Harry had never even imagined such a strange and splendid place. It was lit by thousands and thousands of candles that were floating in midair over four long tables, where the rest of the students were sitting. These tables were laid with glittering golden plates and goblets. At the top of the hall was another long table where the teachers were sitting. Professor McGonagall led the first years up here, so that they came to a halt in a line facing the other students, with the teachers behind them. The hundreds of faces staring at them looked like pale lanterns in the flickering candlelight. Dotted here and there among the students, the ghosts shone misty silver. Mainly to avoid all the staring eyes, Harry looked upward and saw a velvety black ceiling dotted with stars. He heard
Hermione whisper, "It's bewitched to look like [sky 1] the sky outside. I read about it in Hogwarts, A History."
It was hard to believe there was a ceiling there at all, and that the Great Hall didn't simply open on to [heaven 2] the heavens.
(Harry Potter and the Sorcerer's Stone)Merlin nodded: this one would summon him to London decades later when hellfire fell from [sky 2] the skies. (from COCA, The Queen and the Cambion by Richard Bowes)

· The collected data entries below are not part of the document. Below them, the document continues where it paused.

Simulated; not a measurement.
{"formula": "Ra2Mg3H10", "space_group": "C2/m", "property": "Bader charges", "method": {"name": "r²SCAN, with Bader's analysis of the density", "program": "our DFT code", "known_error": "In our tests on over 100 crystals, our DFT code's and VASP's mean charges of an element differed by 0.01 e in the median, and by about 0.3 e at most, in perchlorates, where our DFT code's match a calculation with all the electrons."}, "notes": ["Sites are numbered by element in the order of the structure's list, and are given only where an element's atoms differ by 0.05 e or more.", "A Bader charge is not an oxidation state: in a salt it's usually smaller, and in an alloy it also counts how the atoms share the space.", "Our own script averages the atoms' charges, and gives any maximum of the density on a bond between two like atoms of a non-metal or metalloid to those atoms.", "The values leave out spin–orbit coupling.", "The remaining notes are on the crystal's structure and ground state.", "Nearly all the compounds of Ra from which the hull is built are copies of like elements' compounds, so a missing competing phase is likelier than usual.", "The gap in r²SCAN is typically 20 to 30% too narrow, by our tests."], "structure": {"cell": {"a": 18.17, "b": 5.933, "c": 8.066, "beta": 111.96}, "sites": [["Ra", "4i", 0.114, 0, 0.7249], ["Ra", "4i", 0.2128, 0, 0.303], ["Mg", "4g", 0, 0.2475, 0], ["Mg", "4i", 0.3272, 0, 0.9908], ["Mg", "4i", 0.4281, 0, 0.5573], ["H", "4e", 0.25, 0.25, 0], ["H", "4h", 0, 0.2876, 0.5], ["H", "4i", 0.0244, 0, 0.1743], ["H", "4i", 0.2694, 0, 0.7349], ["H", "4i", 0.3649, 0, 0.2514], ["H", "4i", 0.4766, 0, 0.8235], ["H", "8j", 0.108, 0.2471, 0.0149], ["H", "8j", 0.1479, 0.2678, 0.4836]], "relaxed_in": "r²SCAN", "starting_structure": "a guess, made by putting other elements into another crystal's structure, with its cell estimated from like compounds, by learned potentials and a fit to DFT's volumes"}, "values": {"mean_charges_e": {"Ra": 1.49, "Mg": 1.66, "H": -0.8}, "charges_of_unlike_sites_e": {"H1": -0.79, "H2": -0.81, "H3": -0.81, "H4": -0.76, "H5": -0.78, "H6": -0.85, "H7": -0.81, "H8": -0.77}, "mean_basin_volumes_Å3": {"Ra": 29.4, "Mg": 5.9, "H": 12.5}}, "ground_state": {"method": "r²SCAN", "program": "our DFT code", "energy_above_hull_meV_per_atom": 0, "magnetic_order": "none"}, "run_times": {"this_property": ["Our DFT code, r²SCAN single point with Bader charges (30 atoms, 120 k-points): 25 s on 16 vCPUs (Intel Xeon)."]}}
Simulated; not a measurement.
{"formula": "PbPdF5", "space_group": "C2/c", "property": "refractive index and optical absorption", "method": {"name": "r²SCAN by independent particles, moved to HSE06's gap, without excitons, local fields, phonons or spin–orbit coupling", "program": "dft", "known_error": "We have no test on magnets, and in our tests on 54 other crystals with direct gaps over 1.2 eV, it missed the refractive index measured below the gap by 3% on average."}, "notes": ["Spin–orbit coupling, which is left out, may change the gap and this spectrum.", "The onsets share the error of HSE06's gap. In our one test on a magnet of a 4d or 5d metal HSE06's gap was about 2 eV wider than the measured one, and in 44 magnetic insulators of 3d metals it missed by 0.7 eV on average.", "Coordinates of k are in the reciprocal axes of the conventional cell.", "The remaining notes are on the crystal's structure and ground state.", "r²SCAN can choose the wrong magnetic order, or give one to a crystal that really has none."], "caution": "Some of these results are doubtful; see the notes after them.", "values": {"refractive_index_at_long_wavelengths": 2.03, "electronic_permittivity": 4.1, "refractive_index_at_589_nm": 2.22, "refractive_index_at_589_nm_by_polarisation": {"along b": 1.87, "nearly perpendicular to the bc plane": 1.89, "at 3° from c": 2.78}, "birefringence_at_long_wavelengths": 0.537, "birefringence_at_589_nm": 0.919, "onset_of_direct_absorption_at_1_per_μm_eV": 3.09, "onset_above_band_gap_eV": 0.05, "onset_of_direct_absorption_at_10_per_μm_eV": 3.09, "direct_absorption_at_589_nm_per_μm": 0, "efficiency_of_an_ideal_solar_cell_0.5_μm_thick_by_direct_absorption_percent": 3.5}, "structure": {"cell": {"a": 8.591, "b": 5.899, "c": 8.674, "beta": 111.57}, "sites": [["Pb", "4e", 0, 0.483, 0.25], ["Pd", "4a", 0, 0, 0], ["F", "4e", 0, 0.0625, 0.25], ["F", "8f", 0.1, 0.3039, 1.0328], ["F", "8f", 0.21, 0.1501, 0.624]], "relaxed_in": "r²SCAN", "starting_structure": "a calculated one from the Alexandria database"}, "ground_state": {"method": "r²SCAN", "program": "dft", "energy_above_hull_meV_per_atom": 15, "magnetic_order": "antiferromagnetic"}, "notes_on_the_results": {"notes": ["Every transition is moved up by 1.74 eV, which makes the least direct gap 3.09 eV, as in HSE06. The band gap in HSE06 is 3.04 eV, and without phonons nothing is absorbed between the two.", "The transition across r²SCAN's least direct gap, at the zone-boundary point k = (0.5, 0.5, −0.5), is weak: its Kane energy 2|p|²/m is 0.75 eV, as a mean over polarisations. No transition at that point up to 3.0 eV higher has a mean Kane energy of 1 eV. But absorption is strong just above that gap, so the transition across the least direct gap doesn't describe the edge.", "Some polarisation reaches 1 per μm at 3.09 eV, and at 3.75 eV all of them do, a spread of 0.66 eV. The first polarisation lies along c and the last perpendicular to the bc plane, 89° apart.", "Up to 10 eV, the mean ε₂, smoothed by 0.1 eV, has peaks of 12 at 3.2 eV and 4.7 at 7.8 eV.", "Sunlight (AM1.5G) offers 1.6 mA/cm² above the band gap of 3.04 eV, of which a film 500 nm thick on a mirror, with no reflection at its front, absorbs 1.4. With only the radiative loss of a perfect absorber with that gap, a film's efficiency would be 3.5%. That is as uncertain as the absorption near the edge.", "The shift exceeds the gap that it corrects, so the strength of the absorption near the edge is uncertain. Where that absorption is strong, the index is uncertain too, even at long wavelengths. In a magnet one shift for all transitions is crude, and those within an ion's own shell, which colour many such crystals, are missing. With Pb, spin–orbit coupling could lower the edge by anything from almost nothing to about 1.2 eV, and no value from this spectrum is corrected for that. If p, d or f levels of Pb form a band edge, spin–orbit coupling mixes them, which can brighten a weak or forbidden transition, though not one that parity forbids, and can shrink the spread between polarisations.", "The remaining notes are on the crystal's structure and ground state.", "The crystal's relaxation moved far from the starting structure.", "Without a U, the gap in r²SCAN of a compound with moments on an open d shell can be several times too narrow."]}, "run_times": {"this_property": ["HSE06 single point with band energies (14 atoms, 48 k-points, bands at 4 k-points, spin-polarised): 59 s on 16 vCPUs (Intel Xeon).", "r²SCAN single point with independent-particle optics (14 atoms, 192 k-points, 121 bands, k·p interpolation between the k-points, spin-polarised): 92 s on 16 vCPUs (Intel Xeon).", "r²SCAN single point with independent-particle optics (14 atoms, 192 k-points, 1 k-point for the optics, 29 empty bands, spin-polarised): 55 s on 16 vCPUs (Intel Xeon).", "Together these used 55 vCPU-minutes."]}}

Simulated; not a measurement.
{"series": "Responses to fields and strains: Wurtzites with 1 In on cation sites, in a cell of 48 formula units, stress-free", "what_changes": "the host", "about": "These values are gathered from the members' own records, and the series may have further members that aren't given here. A pair of members is compared in the methods that have both. The methods disagree on it if two put it in opposite orders, each by more than any stated margin, and it's otherwise too close to tell if one is within that margin. Signs are counted likewise. A percentage is null where the mean size is within the margin. Agreement between methods doesn't show that they're right.", "quantities": [{"quantity": "the wurtzite phase's static permittivity along c", "methods_and_checks": [{"for": ["Al0.75Sc0.25N", "Al0.67Sc0.33N", "Al0.83Sc0.17N"], "about": "DFT, for one domain at 0 K, from structures that the learned potential PET-MAD proposed. Each functional has its own relaxations. Against measurements, the static permittivity of stress-free cells in r²SCAN+rVV10 had errors of −35 to +15% (9 values) in AlN and its alloys."}, {"for": ["Ga0.75Sc0.25N"], "about": "DFT, for one domain at 0 K, from structures that the learned potential PET-MAD proposed. Each functional has its own relaxations. Against measurements, the static permittivity of stress-free cells in r²SCAN+rVV10 had errors of +0 to +1% (2 values) in GaN."}], "members": [{"member": "Al0.75Sc0.25N", "r²SCAN+rVV10": 11.94, "r²SCAN": 11.96, "PBEsol": 12.75, "LDA": 12.51, "HSE06": 11.82}, {"member": "Al0.67Sc0.33N", "r²SCAN+rVV10": 12.93, "r²SCAN": 12.89, "PBEsol": 13.9, "LDA": 13.74, "HSE06": 12.75}, {"member": "Al0.83Sc0.17N", "r²SCAN+rVV10": 10.85, "r²SCAN": 10.88, "PBEsol": 11.57, "LDA": 11.32, "HSE06": 10.77}, {"member": "Ga0.75Sc0.25N", "r²SCAN+rVV10": 12.54, "r²SCAN": 12.6, "PBEsol": 13.25, "LDA": 12.86, "HSE06": 12.15}], "agreement": {"margin": 0.05, "all methods": {"on_each_member's_sign": {"agree": 4, "disagree": 0}, "on_each_pair's_order": {"agree": 6, "disagree": 0}}, "r²SCAN against r²SCAN+rVV10": {"on_each_member's_sign": {"agree": 4, "disagree": 0}, "on_each_pair's_order": {"agree": 6, "disagree": 0}, "mean_difference": 0.0175, "mean_absolute_difference_as_percent_of_the_mean_size": 0.3, "mean_absolute_difference_in_changes_between_members_as_percent_of_their_mean_size": 4.5}, "PBEsol against r²SCAN+rVV10": {"on_each_member's_sign": {"agree": 4, "disagree": 0}, "on_each_pair's_order": {"agree": 6, "disagree": 0}, "mean_difference": 0.803, "mean_absolute_difference_as_percent_of_the_mean_size": 6.7, "mean_absolute_difference_in_changes_between_members_as_percent_of_their_mean_size": 12.7}, "LDA against r²SCAN+rVV10": {"on_each_member's_sign": {"agree": 4, "disagree": 0}, "on_each_pair's_order": {"agree": 6, "disagree": 0}, "mean_difference": 0.543, "mean_absolute_difference_as_percent_of_the_mean_size": 4.5, "mean_absolute_difference_in_changes_between_members_as_percent_of_their_mean_size": 23.0}, "HSE06 against r²SCAN+rVV10": {"on_each_member's_sign": {"agree": 4, "disagree": 0}, "on_each_pair's_order": {"agree": 6, "disagree": 0}, "mean_difference": -0.192, "mean_absolute_difference_as_percent_of_the_mean_size": 1.6, "mean_absolute_difference_in_changes_between_members_as_percent_of_their_mean_size": 14.5}}}, {"quantity": "the wurtzite phase's e33, in C/m²", "methods_and_checks": [{"for": ["Al0.75Sc0.25N", "Al0.67Sc0.33N", "Al0.83Sc0.17N"], "about": "DFT, for one domain at 0 K, from structures that the learned potential PET-MAD proposed. Each functional has its own relaxations. Against measurements, the constants e of stress-free cells in r²SCAN+rVV10 had errors of −13 to +24% (14 values) in AlN and its alloys."}, {"for": ["Ga0.75Sc0.25N"], "about": "DFT, for one domain at 0 K, from structures that the learned potential PET-MAD proposed. Each functional has its own relaxations. This quantity wasn't checked against measurements in GaN."}], "members": [{"member": "Al0.75Sc0.25N", "r²SCAN+rVV10": 2.16, "r²SCAN": 2.09, "PBEsol": 2.27, "LDA": 2.38, "HSE06": 2.18}, {"member": "Al0.67Sc0.33N", "r²SCAN+rVV10": 2.5, "r²SCAN": 2.39, "PBEsol": 2.64, "LDA": 2.81, "HSE06": 2.49}, {"member": "Al0.83Sc0.17N", "r²SCAN+rVV10": 1.89, "r²SCAN": 1.83, "PBEsol": 1.97, "LDA": 2.06, "HSE06": 1.91}, {"member": "Ga0.75Sc0.25N", "r²SCAN+rVV10": 1.51, "r²SCAN": 1.42, "PBEsol": 1.47, "LDA": 1.57, "HSE06": 1.44}], "agreement": {"margin": 0.015, "all methods": {"on_each_member's_sign": {"agree": 4, "disagree": 0}, "on_each_pair's_order": {"agree": 6, "disagree": 0}}, "r²SCAN against r²SCAN+rVV10": {"on_each_member's_sign": {"agree": 4, "disagree": 0}, "on_each_pair's_order": {"agree": 6, "disagree": 0}, "mean_difference": -0.0825, "mean_absolute_difference_as_percent_of_the_mean_size": 4.1, "mean_absolute_difference_in_changes_between_members_as_percent_of_their_mean_size": 5.2}, "PBEsol against r²SCAN+rVV10": {"on_each_member's_sign": {"agree": 4, "disagree": 0}, "on_each_pair's_order": {"agree": 6, "disagree": 0}, "mean_difference": 0.0725, "mean_absolute_difference_as_percent_of_the_mean_size": 4.6, "mean_absolute_difference_in_changes_between_members_as_percent_of_their_mean_size": 17.6}, "LDA against r²SCAN+rVV10": {"on_each_member's_sign": {"agree": 4, "disagree": 0}, "on_each_pair's_order": {"agree": 6, "disagree": 0}, "mean_difference": 0.19, "mean_absolute_difference_as_percent_of_the_mean_size": 9.4, "mean_absolute_difference_in_changes_between_members_as_percent_of_their_mean_size": 24.7}, "HSE06 against r²SCAN+rVV10": {"on_each_member's_sign": {"agree": 4, "disagree": 0}, "on_each_pair's_order": {"agree": 6, "disagree": 0}, "mean_difference": -0.01, "mean_absolute_difference_as_percent_of_the_mean_size": 1.5, "mean_absolute_difference_in_changes_between_members_as_percent_of_their_mean_size": 9.3}}}, {"quantity": "the wurtzite phase's d33 with its plane clamped, in pm/V", "methods_and_checks": [{"for": ["Al0.75Sc0.25N", "Al0.67Sc0.33N", "Al0.83Sc0.17N"], "about": "DFT, for one domain at 0 K, from structures that the learned potential PET-MAD proposed. Each functional has its own relaxations. Against measurements, the constants d of stress-free cells in r²SCAN+rVV10 had errors of −22 to +28% (9 values) in AlN and its alloys."}, {"for": ["Ga0.75Sc0.25N"], "about": "DFT, for one domain at 0 K, from structures that the learned potential PET-MAD proposed. Each functional has its own relaxations. This quantity wasn't checked against measurements in GaN."}], "members": [{"member": "Al0.75Sc0.25N", "r²SCAN+rVV10": 8.57, "r²SCAN": 8.22, "PBEsol": 9.89, "LDA": 10.1, "HSE06": 8.69}, {"member": "Al0.67Sc0.33N", "r²SCAN+rVV10": 11.97, "r²SCAN": 11.23, "PBEsol": 14.21, "LDA": 15.0, "HSE06": 12.0}, {"member": "Al0.83Sc0.17N", "r²SCAN+rVV10": 6.54, "r²SCAN": 6.3, "PBEsol": 7.44, "LDA": 7.53, "HSE06": 6.66}, {"member": "Ga0.75Sc0.25N", "r²SCAN+rVV10": 5.64, "r²SCAN": 5.31, "PBEsol": 5.77, "LDA": 5.85, "HSE06": 5.31}], "agreement": {"margin": 0.05, "all methods": {"on_each_member's_sign": {"agree": 4, "disagree": 0}, "on_each_pair's_order": {"agree": 6, "disagree": 0}}, "r²SCAN against r²SCAN+rVV10": {"on_each_member's_sign": {"agree": 4, "disagree": 0}, "on_each_pair's_order": {"agree": 6, "disagree": 0}, "mean_difference": -0.415, "mean_absolute_difference_as_percent_of_the_mean_size": 5.1, "mean_absolute_difference_in_changes_between_members_as_percent_of_their_mean_size": 7.2}, "PBEsol against r²SCAN+rVV10": {"on_each_member's_sign": {"agree": 4, "disagree": 0}, "on_each_pair's_order": {"agree": 6, "disagree": 0}, "mean_difference": 1.15, "mean_absolute_difference_as_percent_of_the_mean_size": 14.0, "mean_absolute_difference_in_changes_between_members_as_percent_of_their_mean_size": 32.1}, "LDA against r²SCAN+rVV10": {"on_each_member's_sign": {"agree": 4, "disagree": 0}, "on_each_pair's_order": {"agree": 6, "disagree": 0}, "mean_difference": 1.44, "mean_absolute_difference_as_percent_of_the_mean_size": 17.6, "mean_absolute_difference_in_changes_between_members_as_percent_of_their_mean_size": 42.8}, "HSE06 against r²SCAN+rVV10": {"on_each_member's_sign": {"agree": 4, "disagree": 0}, "on_each_pair's_order": {"agree": 6, "disagree": 0}, "mean_difference": -0.015, "mean_absolute_difference_as_percent_of_the_mean_size": 1.8, "mean_absolute_difference_in_changes_between_members_as_percent_of_their_mean_size": 6.9}}}, {"quantity": "the wurtzite phase's thickness coupling kt², in %", "methods_and_checks": [{"for": ["Al0.75Sc0.25N", "Al0.67Sc0.33N", "Al0.83Sc0.17N"], "about": "DFT, for one domain at 0 K, from structures that the learned potential PET-MAD proposed. Each functional has its own relaxations. Against measurements, the coupling of stress-free cells in r²SCAN+rVV10 had errors of −4 to +94% (7 values) in AlN and its alloys."}, {"for": ["Ga0.75Sc0.25N"], "about": "DFT, for one domain at 0 K, from structures that the learned potential PET-MAD proposed. Each functional has its own relaxations. This quantity wasn't checked against measurements in GaN."}], "members": [{"member": "Al0.75Sc0.25N", "r²SCAN+rVV10": 14.9, "r²SCAN": 13.9, "PBEsol": 16.6, "LDA": 17.8, "HSE06": 15.3}, {"member": "Al0.67Sc0.33N", "r²SCAN+rVV10": 20.7, "r²SCAN": 19.0, "PBEsol": 23.4, "LDA": 25.7, "HSE06": 20.9}, {"member": "Al0.83Sc0.17N", "r²SCAN+rVV10": 11.4, "r²SCAN": 10.7, "PBEsol": 12.5, "LDA": 13.4, "HSE06": 11.8}, {"member": "Ga0.75Sc0.25N", "r²SCAN+rVV10": 7.1, "r²SCAN": 6.3, "PBEsol": 6.7, "LDA": 7.4, "HSE06": 6.7}], "agreement": {"margin": 0.15, "all methods": {"on_each_member's_sign": {"agree": 4, "disagree": 0}, "on_each_pair's_order": {"agree": 6, "disagree": 0}}, "r²SCAN against r²SCAN+rVV10": {"on_each_member's_sign": {"agree": 4, "disagree": 0}, "on_each_pair's_order": {"agree": 6, "disagree": 0}, "mean_difference": -1.05, "mean_absolute_difference_as_percent_of_the_mean_size": 7.8, "mean_absolute_difference_in_changes_between_members_as_percent_of_their_mean_size": 7.2}, "PBEsol against r²SCAN+rVV10": {"on_each_member's_sign": {"agree": 4, "disagree": 0}, "on_each_pair's_order": {"agree": 6, "disagree": 0}, "mean_difference": 1.28, "mean_absolute_difference_as_percent_of_the_mean_size": 10.9, "mean_absolute_difference_in_changes_between_members_as_percent_of_their_mean_size": 22.3}, "LDA against r²SCAN+rVV10": {"on_each_member's_sign": {"agree": 4, "disagree": 0}, "on_each_pair's_order": {"agree": 6, "disagree": 0}, "mean_difference": 2.55, "mean_absolute_difference_as_percent_of_the_mean_size": 18.9, "mean_absolute_difference_in_changes_between_members_as_percent_of_their_mean_size": 33.9}, "HSE06 against r²SCAN+rVV10": {"on_each_member's_sign": {"agree": 4, "disagree": 0}, "on_each_pair's_order": {"agree": 6, "disagree": 0}, "mean_difference": 0.15, "mean_absolute_difference_as_percent_of_the_mean_size": 2.6, "mean_absolute_difference_in_changes_between_members_as_percent_of_their_mean_size": 5.9}}}, {"quantity": "the wurtzite phase's C33, in GPa", "methods_and_checks": [{"for": ["Al0.75Sc0.25N", "Al0.67Sc0.33N", "Al0.83Sc0.17N"], "about": "DFT, for one domain at 0 K, from structures that the learned potential PET-MAD proposed. Each functional has its own relaxations. Against measurements, the stiffness of stress-free cells in r²SCAN+rVV10 had errors of −16 to +14% (19 values) in AlN and its alloys."}, {"for": ["Ga0.75Sc0.25N"], "about": "DFT, for one domain at 0 K, from structures that the learned potential PET-MAD proposed. Each functional has its own relaxations. Against measurements, the stiffness of stress-free cells in r²SCAN+rVV10 had errors of −2 to +5% (5 values) in GaN."}], "members": [{"member": "Al0.75Sc0.25N", "r²SCAN+rVV10": 252.0, "r²SCAN": 254.0, "PBEsol": 229.0, "LDA": 236.0, "HSE06": 251.0}, {"member": "Al0.67Sc0.33N", "r²SCAN+rVV10": 208.0, "r²SCAN": 212.0, "PBEsol": 186.0, "LDA": 188.0, "HSE06": 208.0}, {"member": "Al0.83Sc0.17N", "r²SCAN+rVV10": 289.0, "r²SCAN": 290.0, "PBEsol": 265.0, "LDA": 274.0, "HSE06": 287.0}, {"member": "Ga0.75Sc0.25N", "r²SCAN+rVV10": 268.0, "r²SCAN": 268.0, "PBEsol": 254.0, "LDA": 268.0, "HSE06": 272.0}], "agreement": {"margin": 1.5, "all methods": {"on_each_member's_sign": {"agree": 4, "disagree": 0}, "on_each_pair's_order": {"agree": 6, "disagree": 0}}, "r²SCAN against r²SCAN+rVV10": {"on_each_member's_sign": {"agree": 4, "disagree": 0}, "on_each_pair's_order": {"agree": 6, "disagree": 0}, "mean_difference": 1.75, "mean_absolute_difference_as_percent_of_the_mean_size": 0.7, "mean_absolute_difference_in_changes_between_members_as_percent_of_their_mean_size": 5.0}, "PBEsol against r²SCAN+rVV10": {"on_each_member's_sign": {"agree": 4, "disagree": 0}, "on_each_pair's_order": {"agree": 6, "disagree": 0}, "mean_difference": -20.8, "mean_absolute_difference_as_percent_of_the_mean_size": 8.2, "mean_absolute_difference_in_changes_between_members_as_percent_of_their_mean_size": 12.0}, "LDA against r²SCAN+rVV10": {"on_each_member's_sign": {"agree": 4, "disagree": 0}, "on_each_pair's_order": {"agree": 6, "disagree": 0}, "mean_difference": -12.8, "mean_absolute_difference_as_percent_of_the_mean_size": 5.0, "mean_absolute_difference_in_changes_between_members_as_percent_of_their_mean_size": 23.6}, "HSE06 against r²SCAN+rVV10": {"on_each_member's_sign": {"agree": 4, "disagree": 0}, "on_each_pair's_order": {"agree": 6, "disagree": 0}, "mean_difference": 0.25, "mean_absolute_difference_as_percent_of_the_mean_size": 0.7, "mean_absolute_difference_in_changes_between_members_as_percent_of_their_mean_size": 7.3}}}]}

There is/are the sky/skies or heaven/heavens above the Great Hall. I remember reading plural mountains is because mountains cannot be separated as a clear-cut unit, for they are connected, in CGEL (I can’t find from what page, now). So I thought [sky 1] is the very near sky just outside the hall, which cannot be separated, for the seer and the sky is close enough, the borders with the other skies cannot be - imaginarily -lined between them.
In this respect, [sky 2] is the ones that are spread out to only goblins knowing where; [heaven 2] opens to likewise.
Is this what the singular, plural means?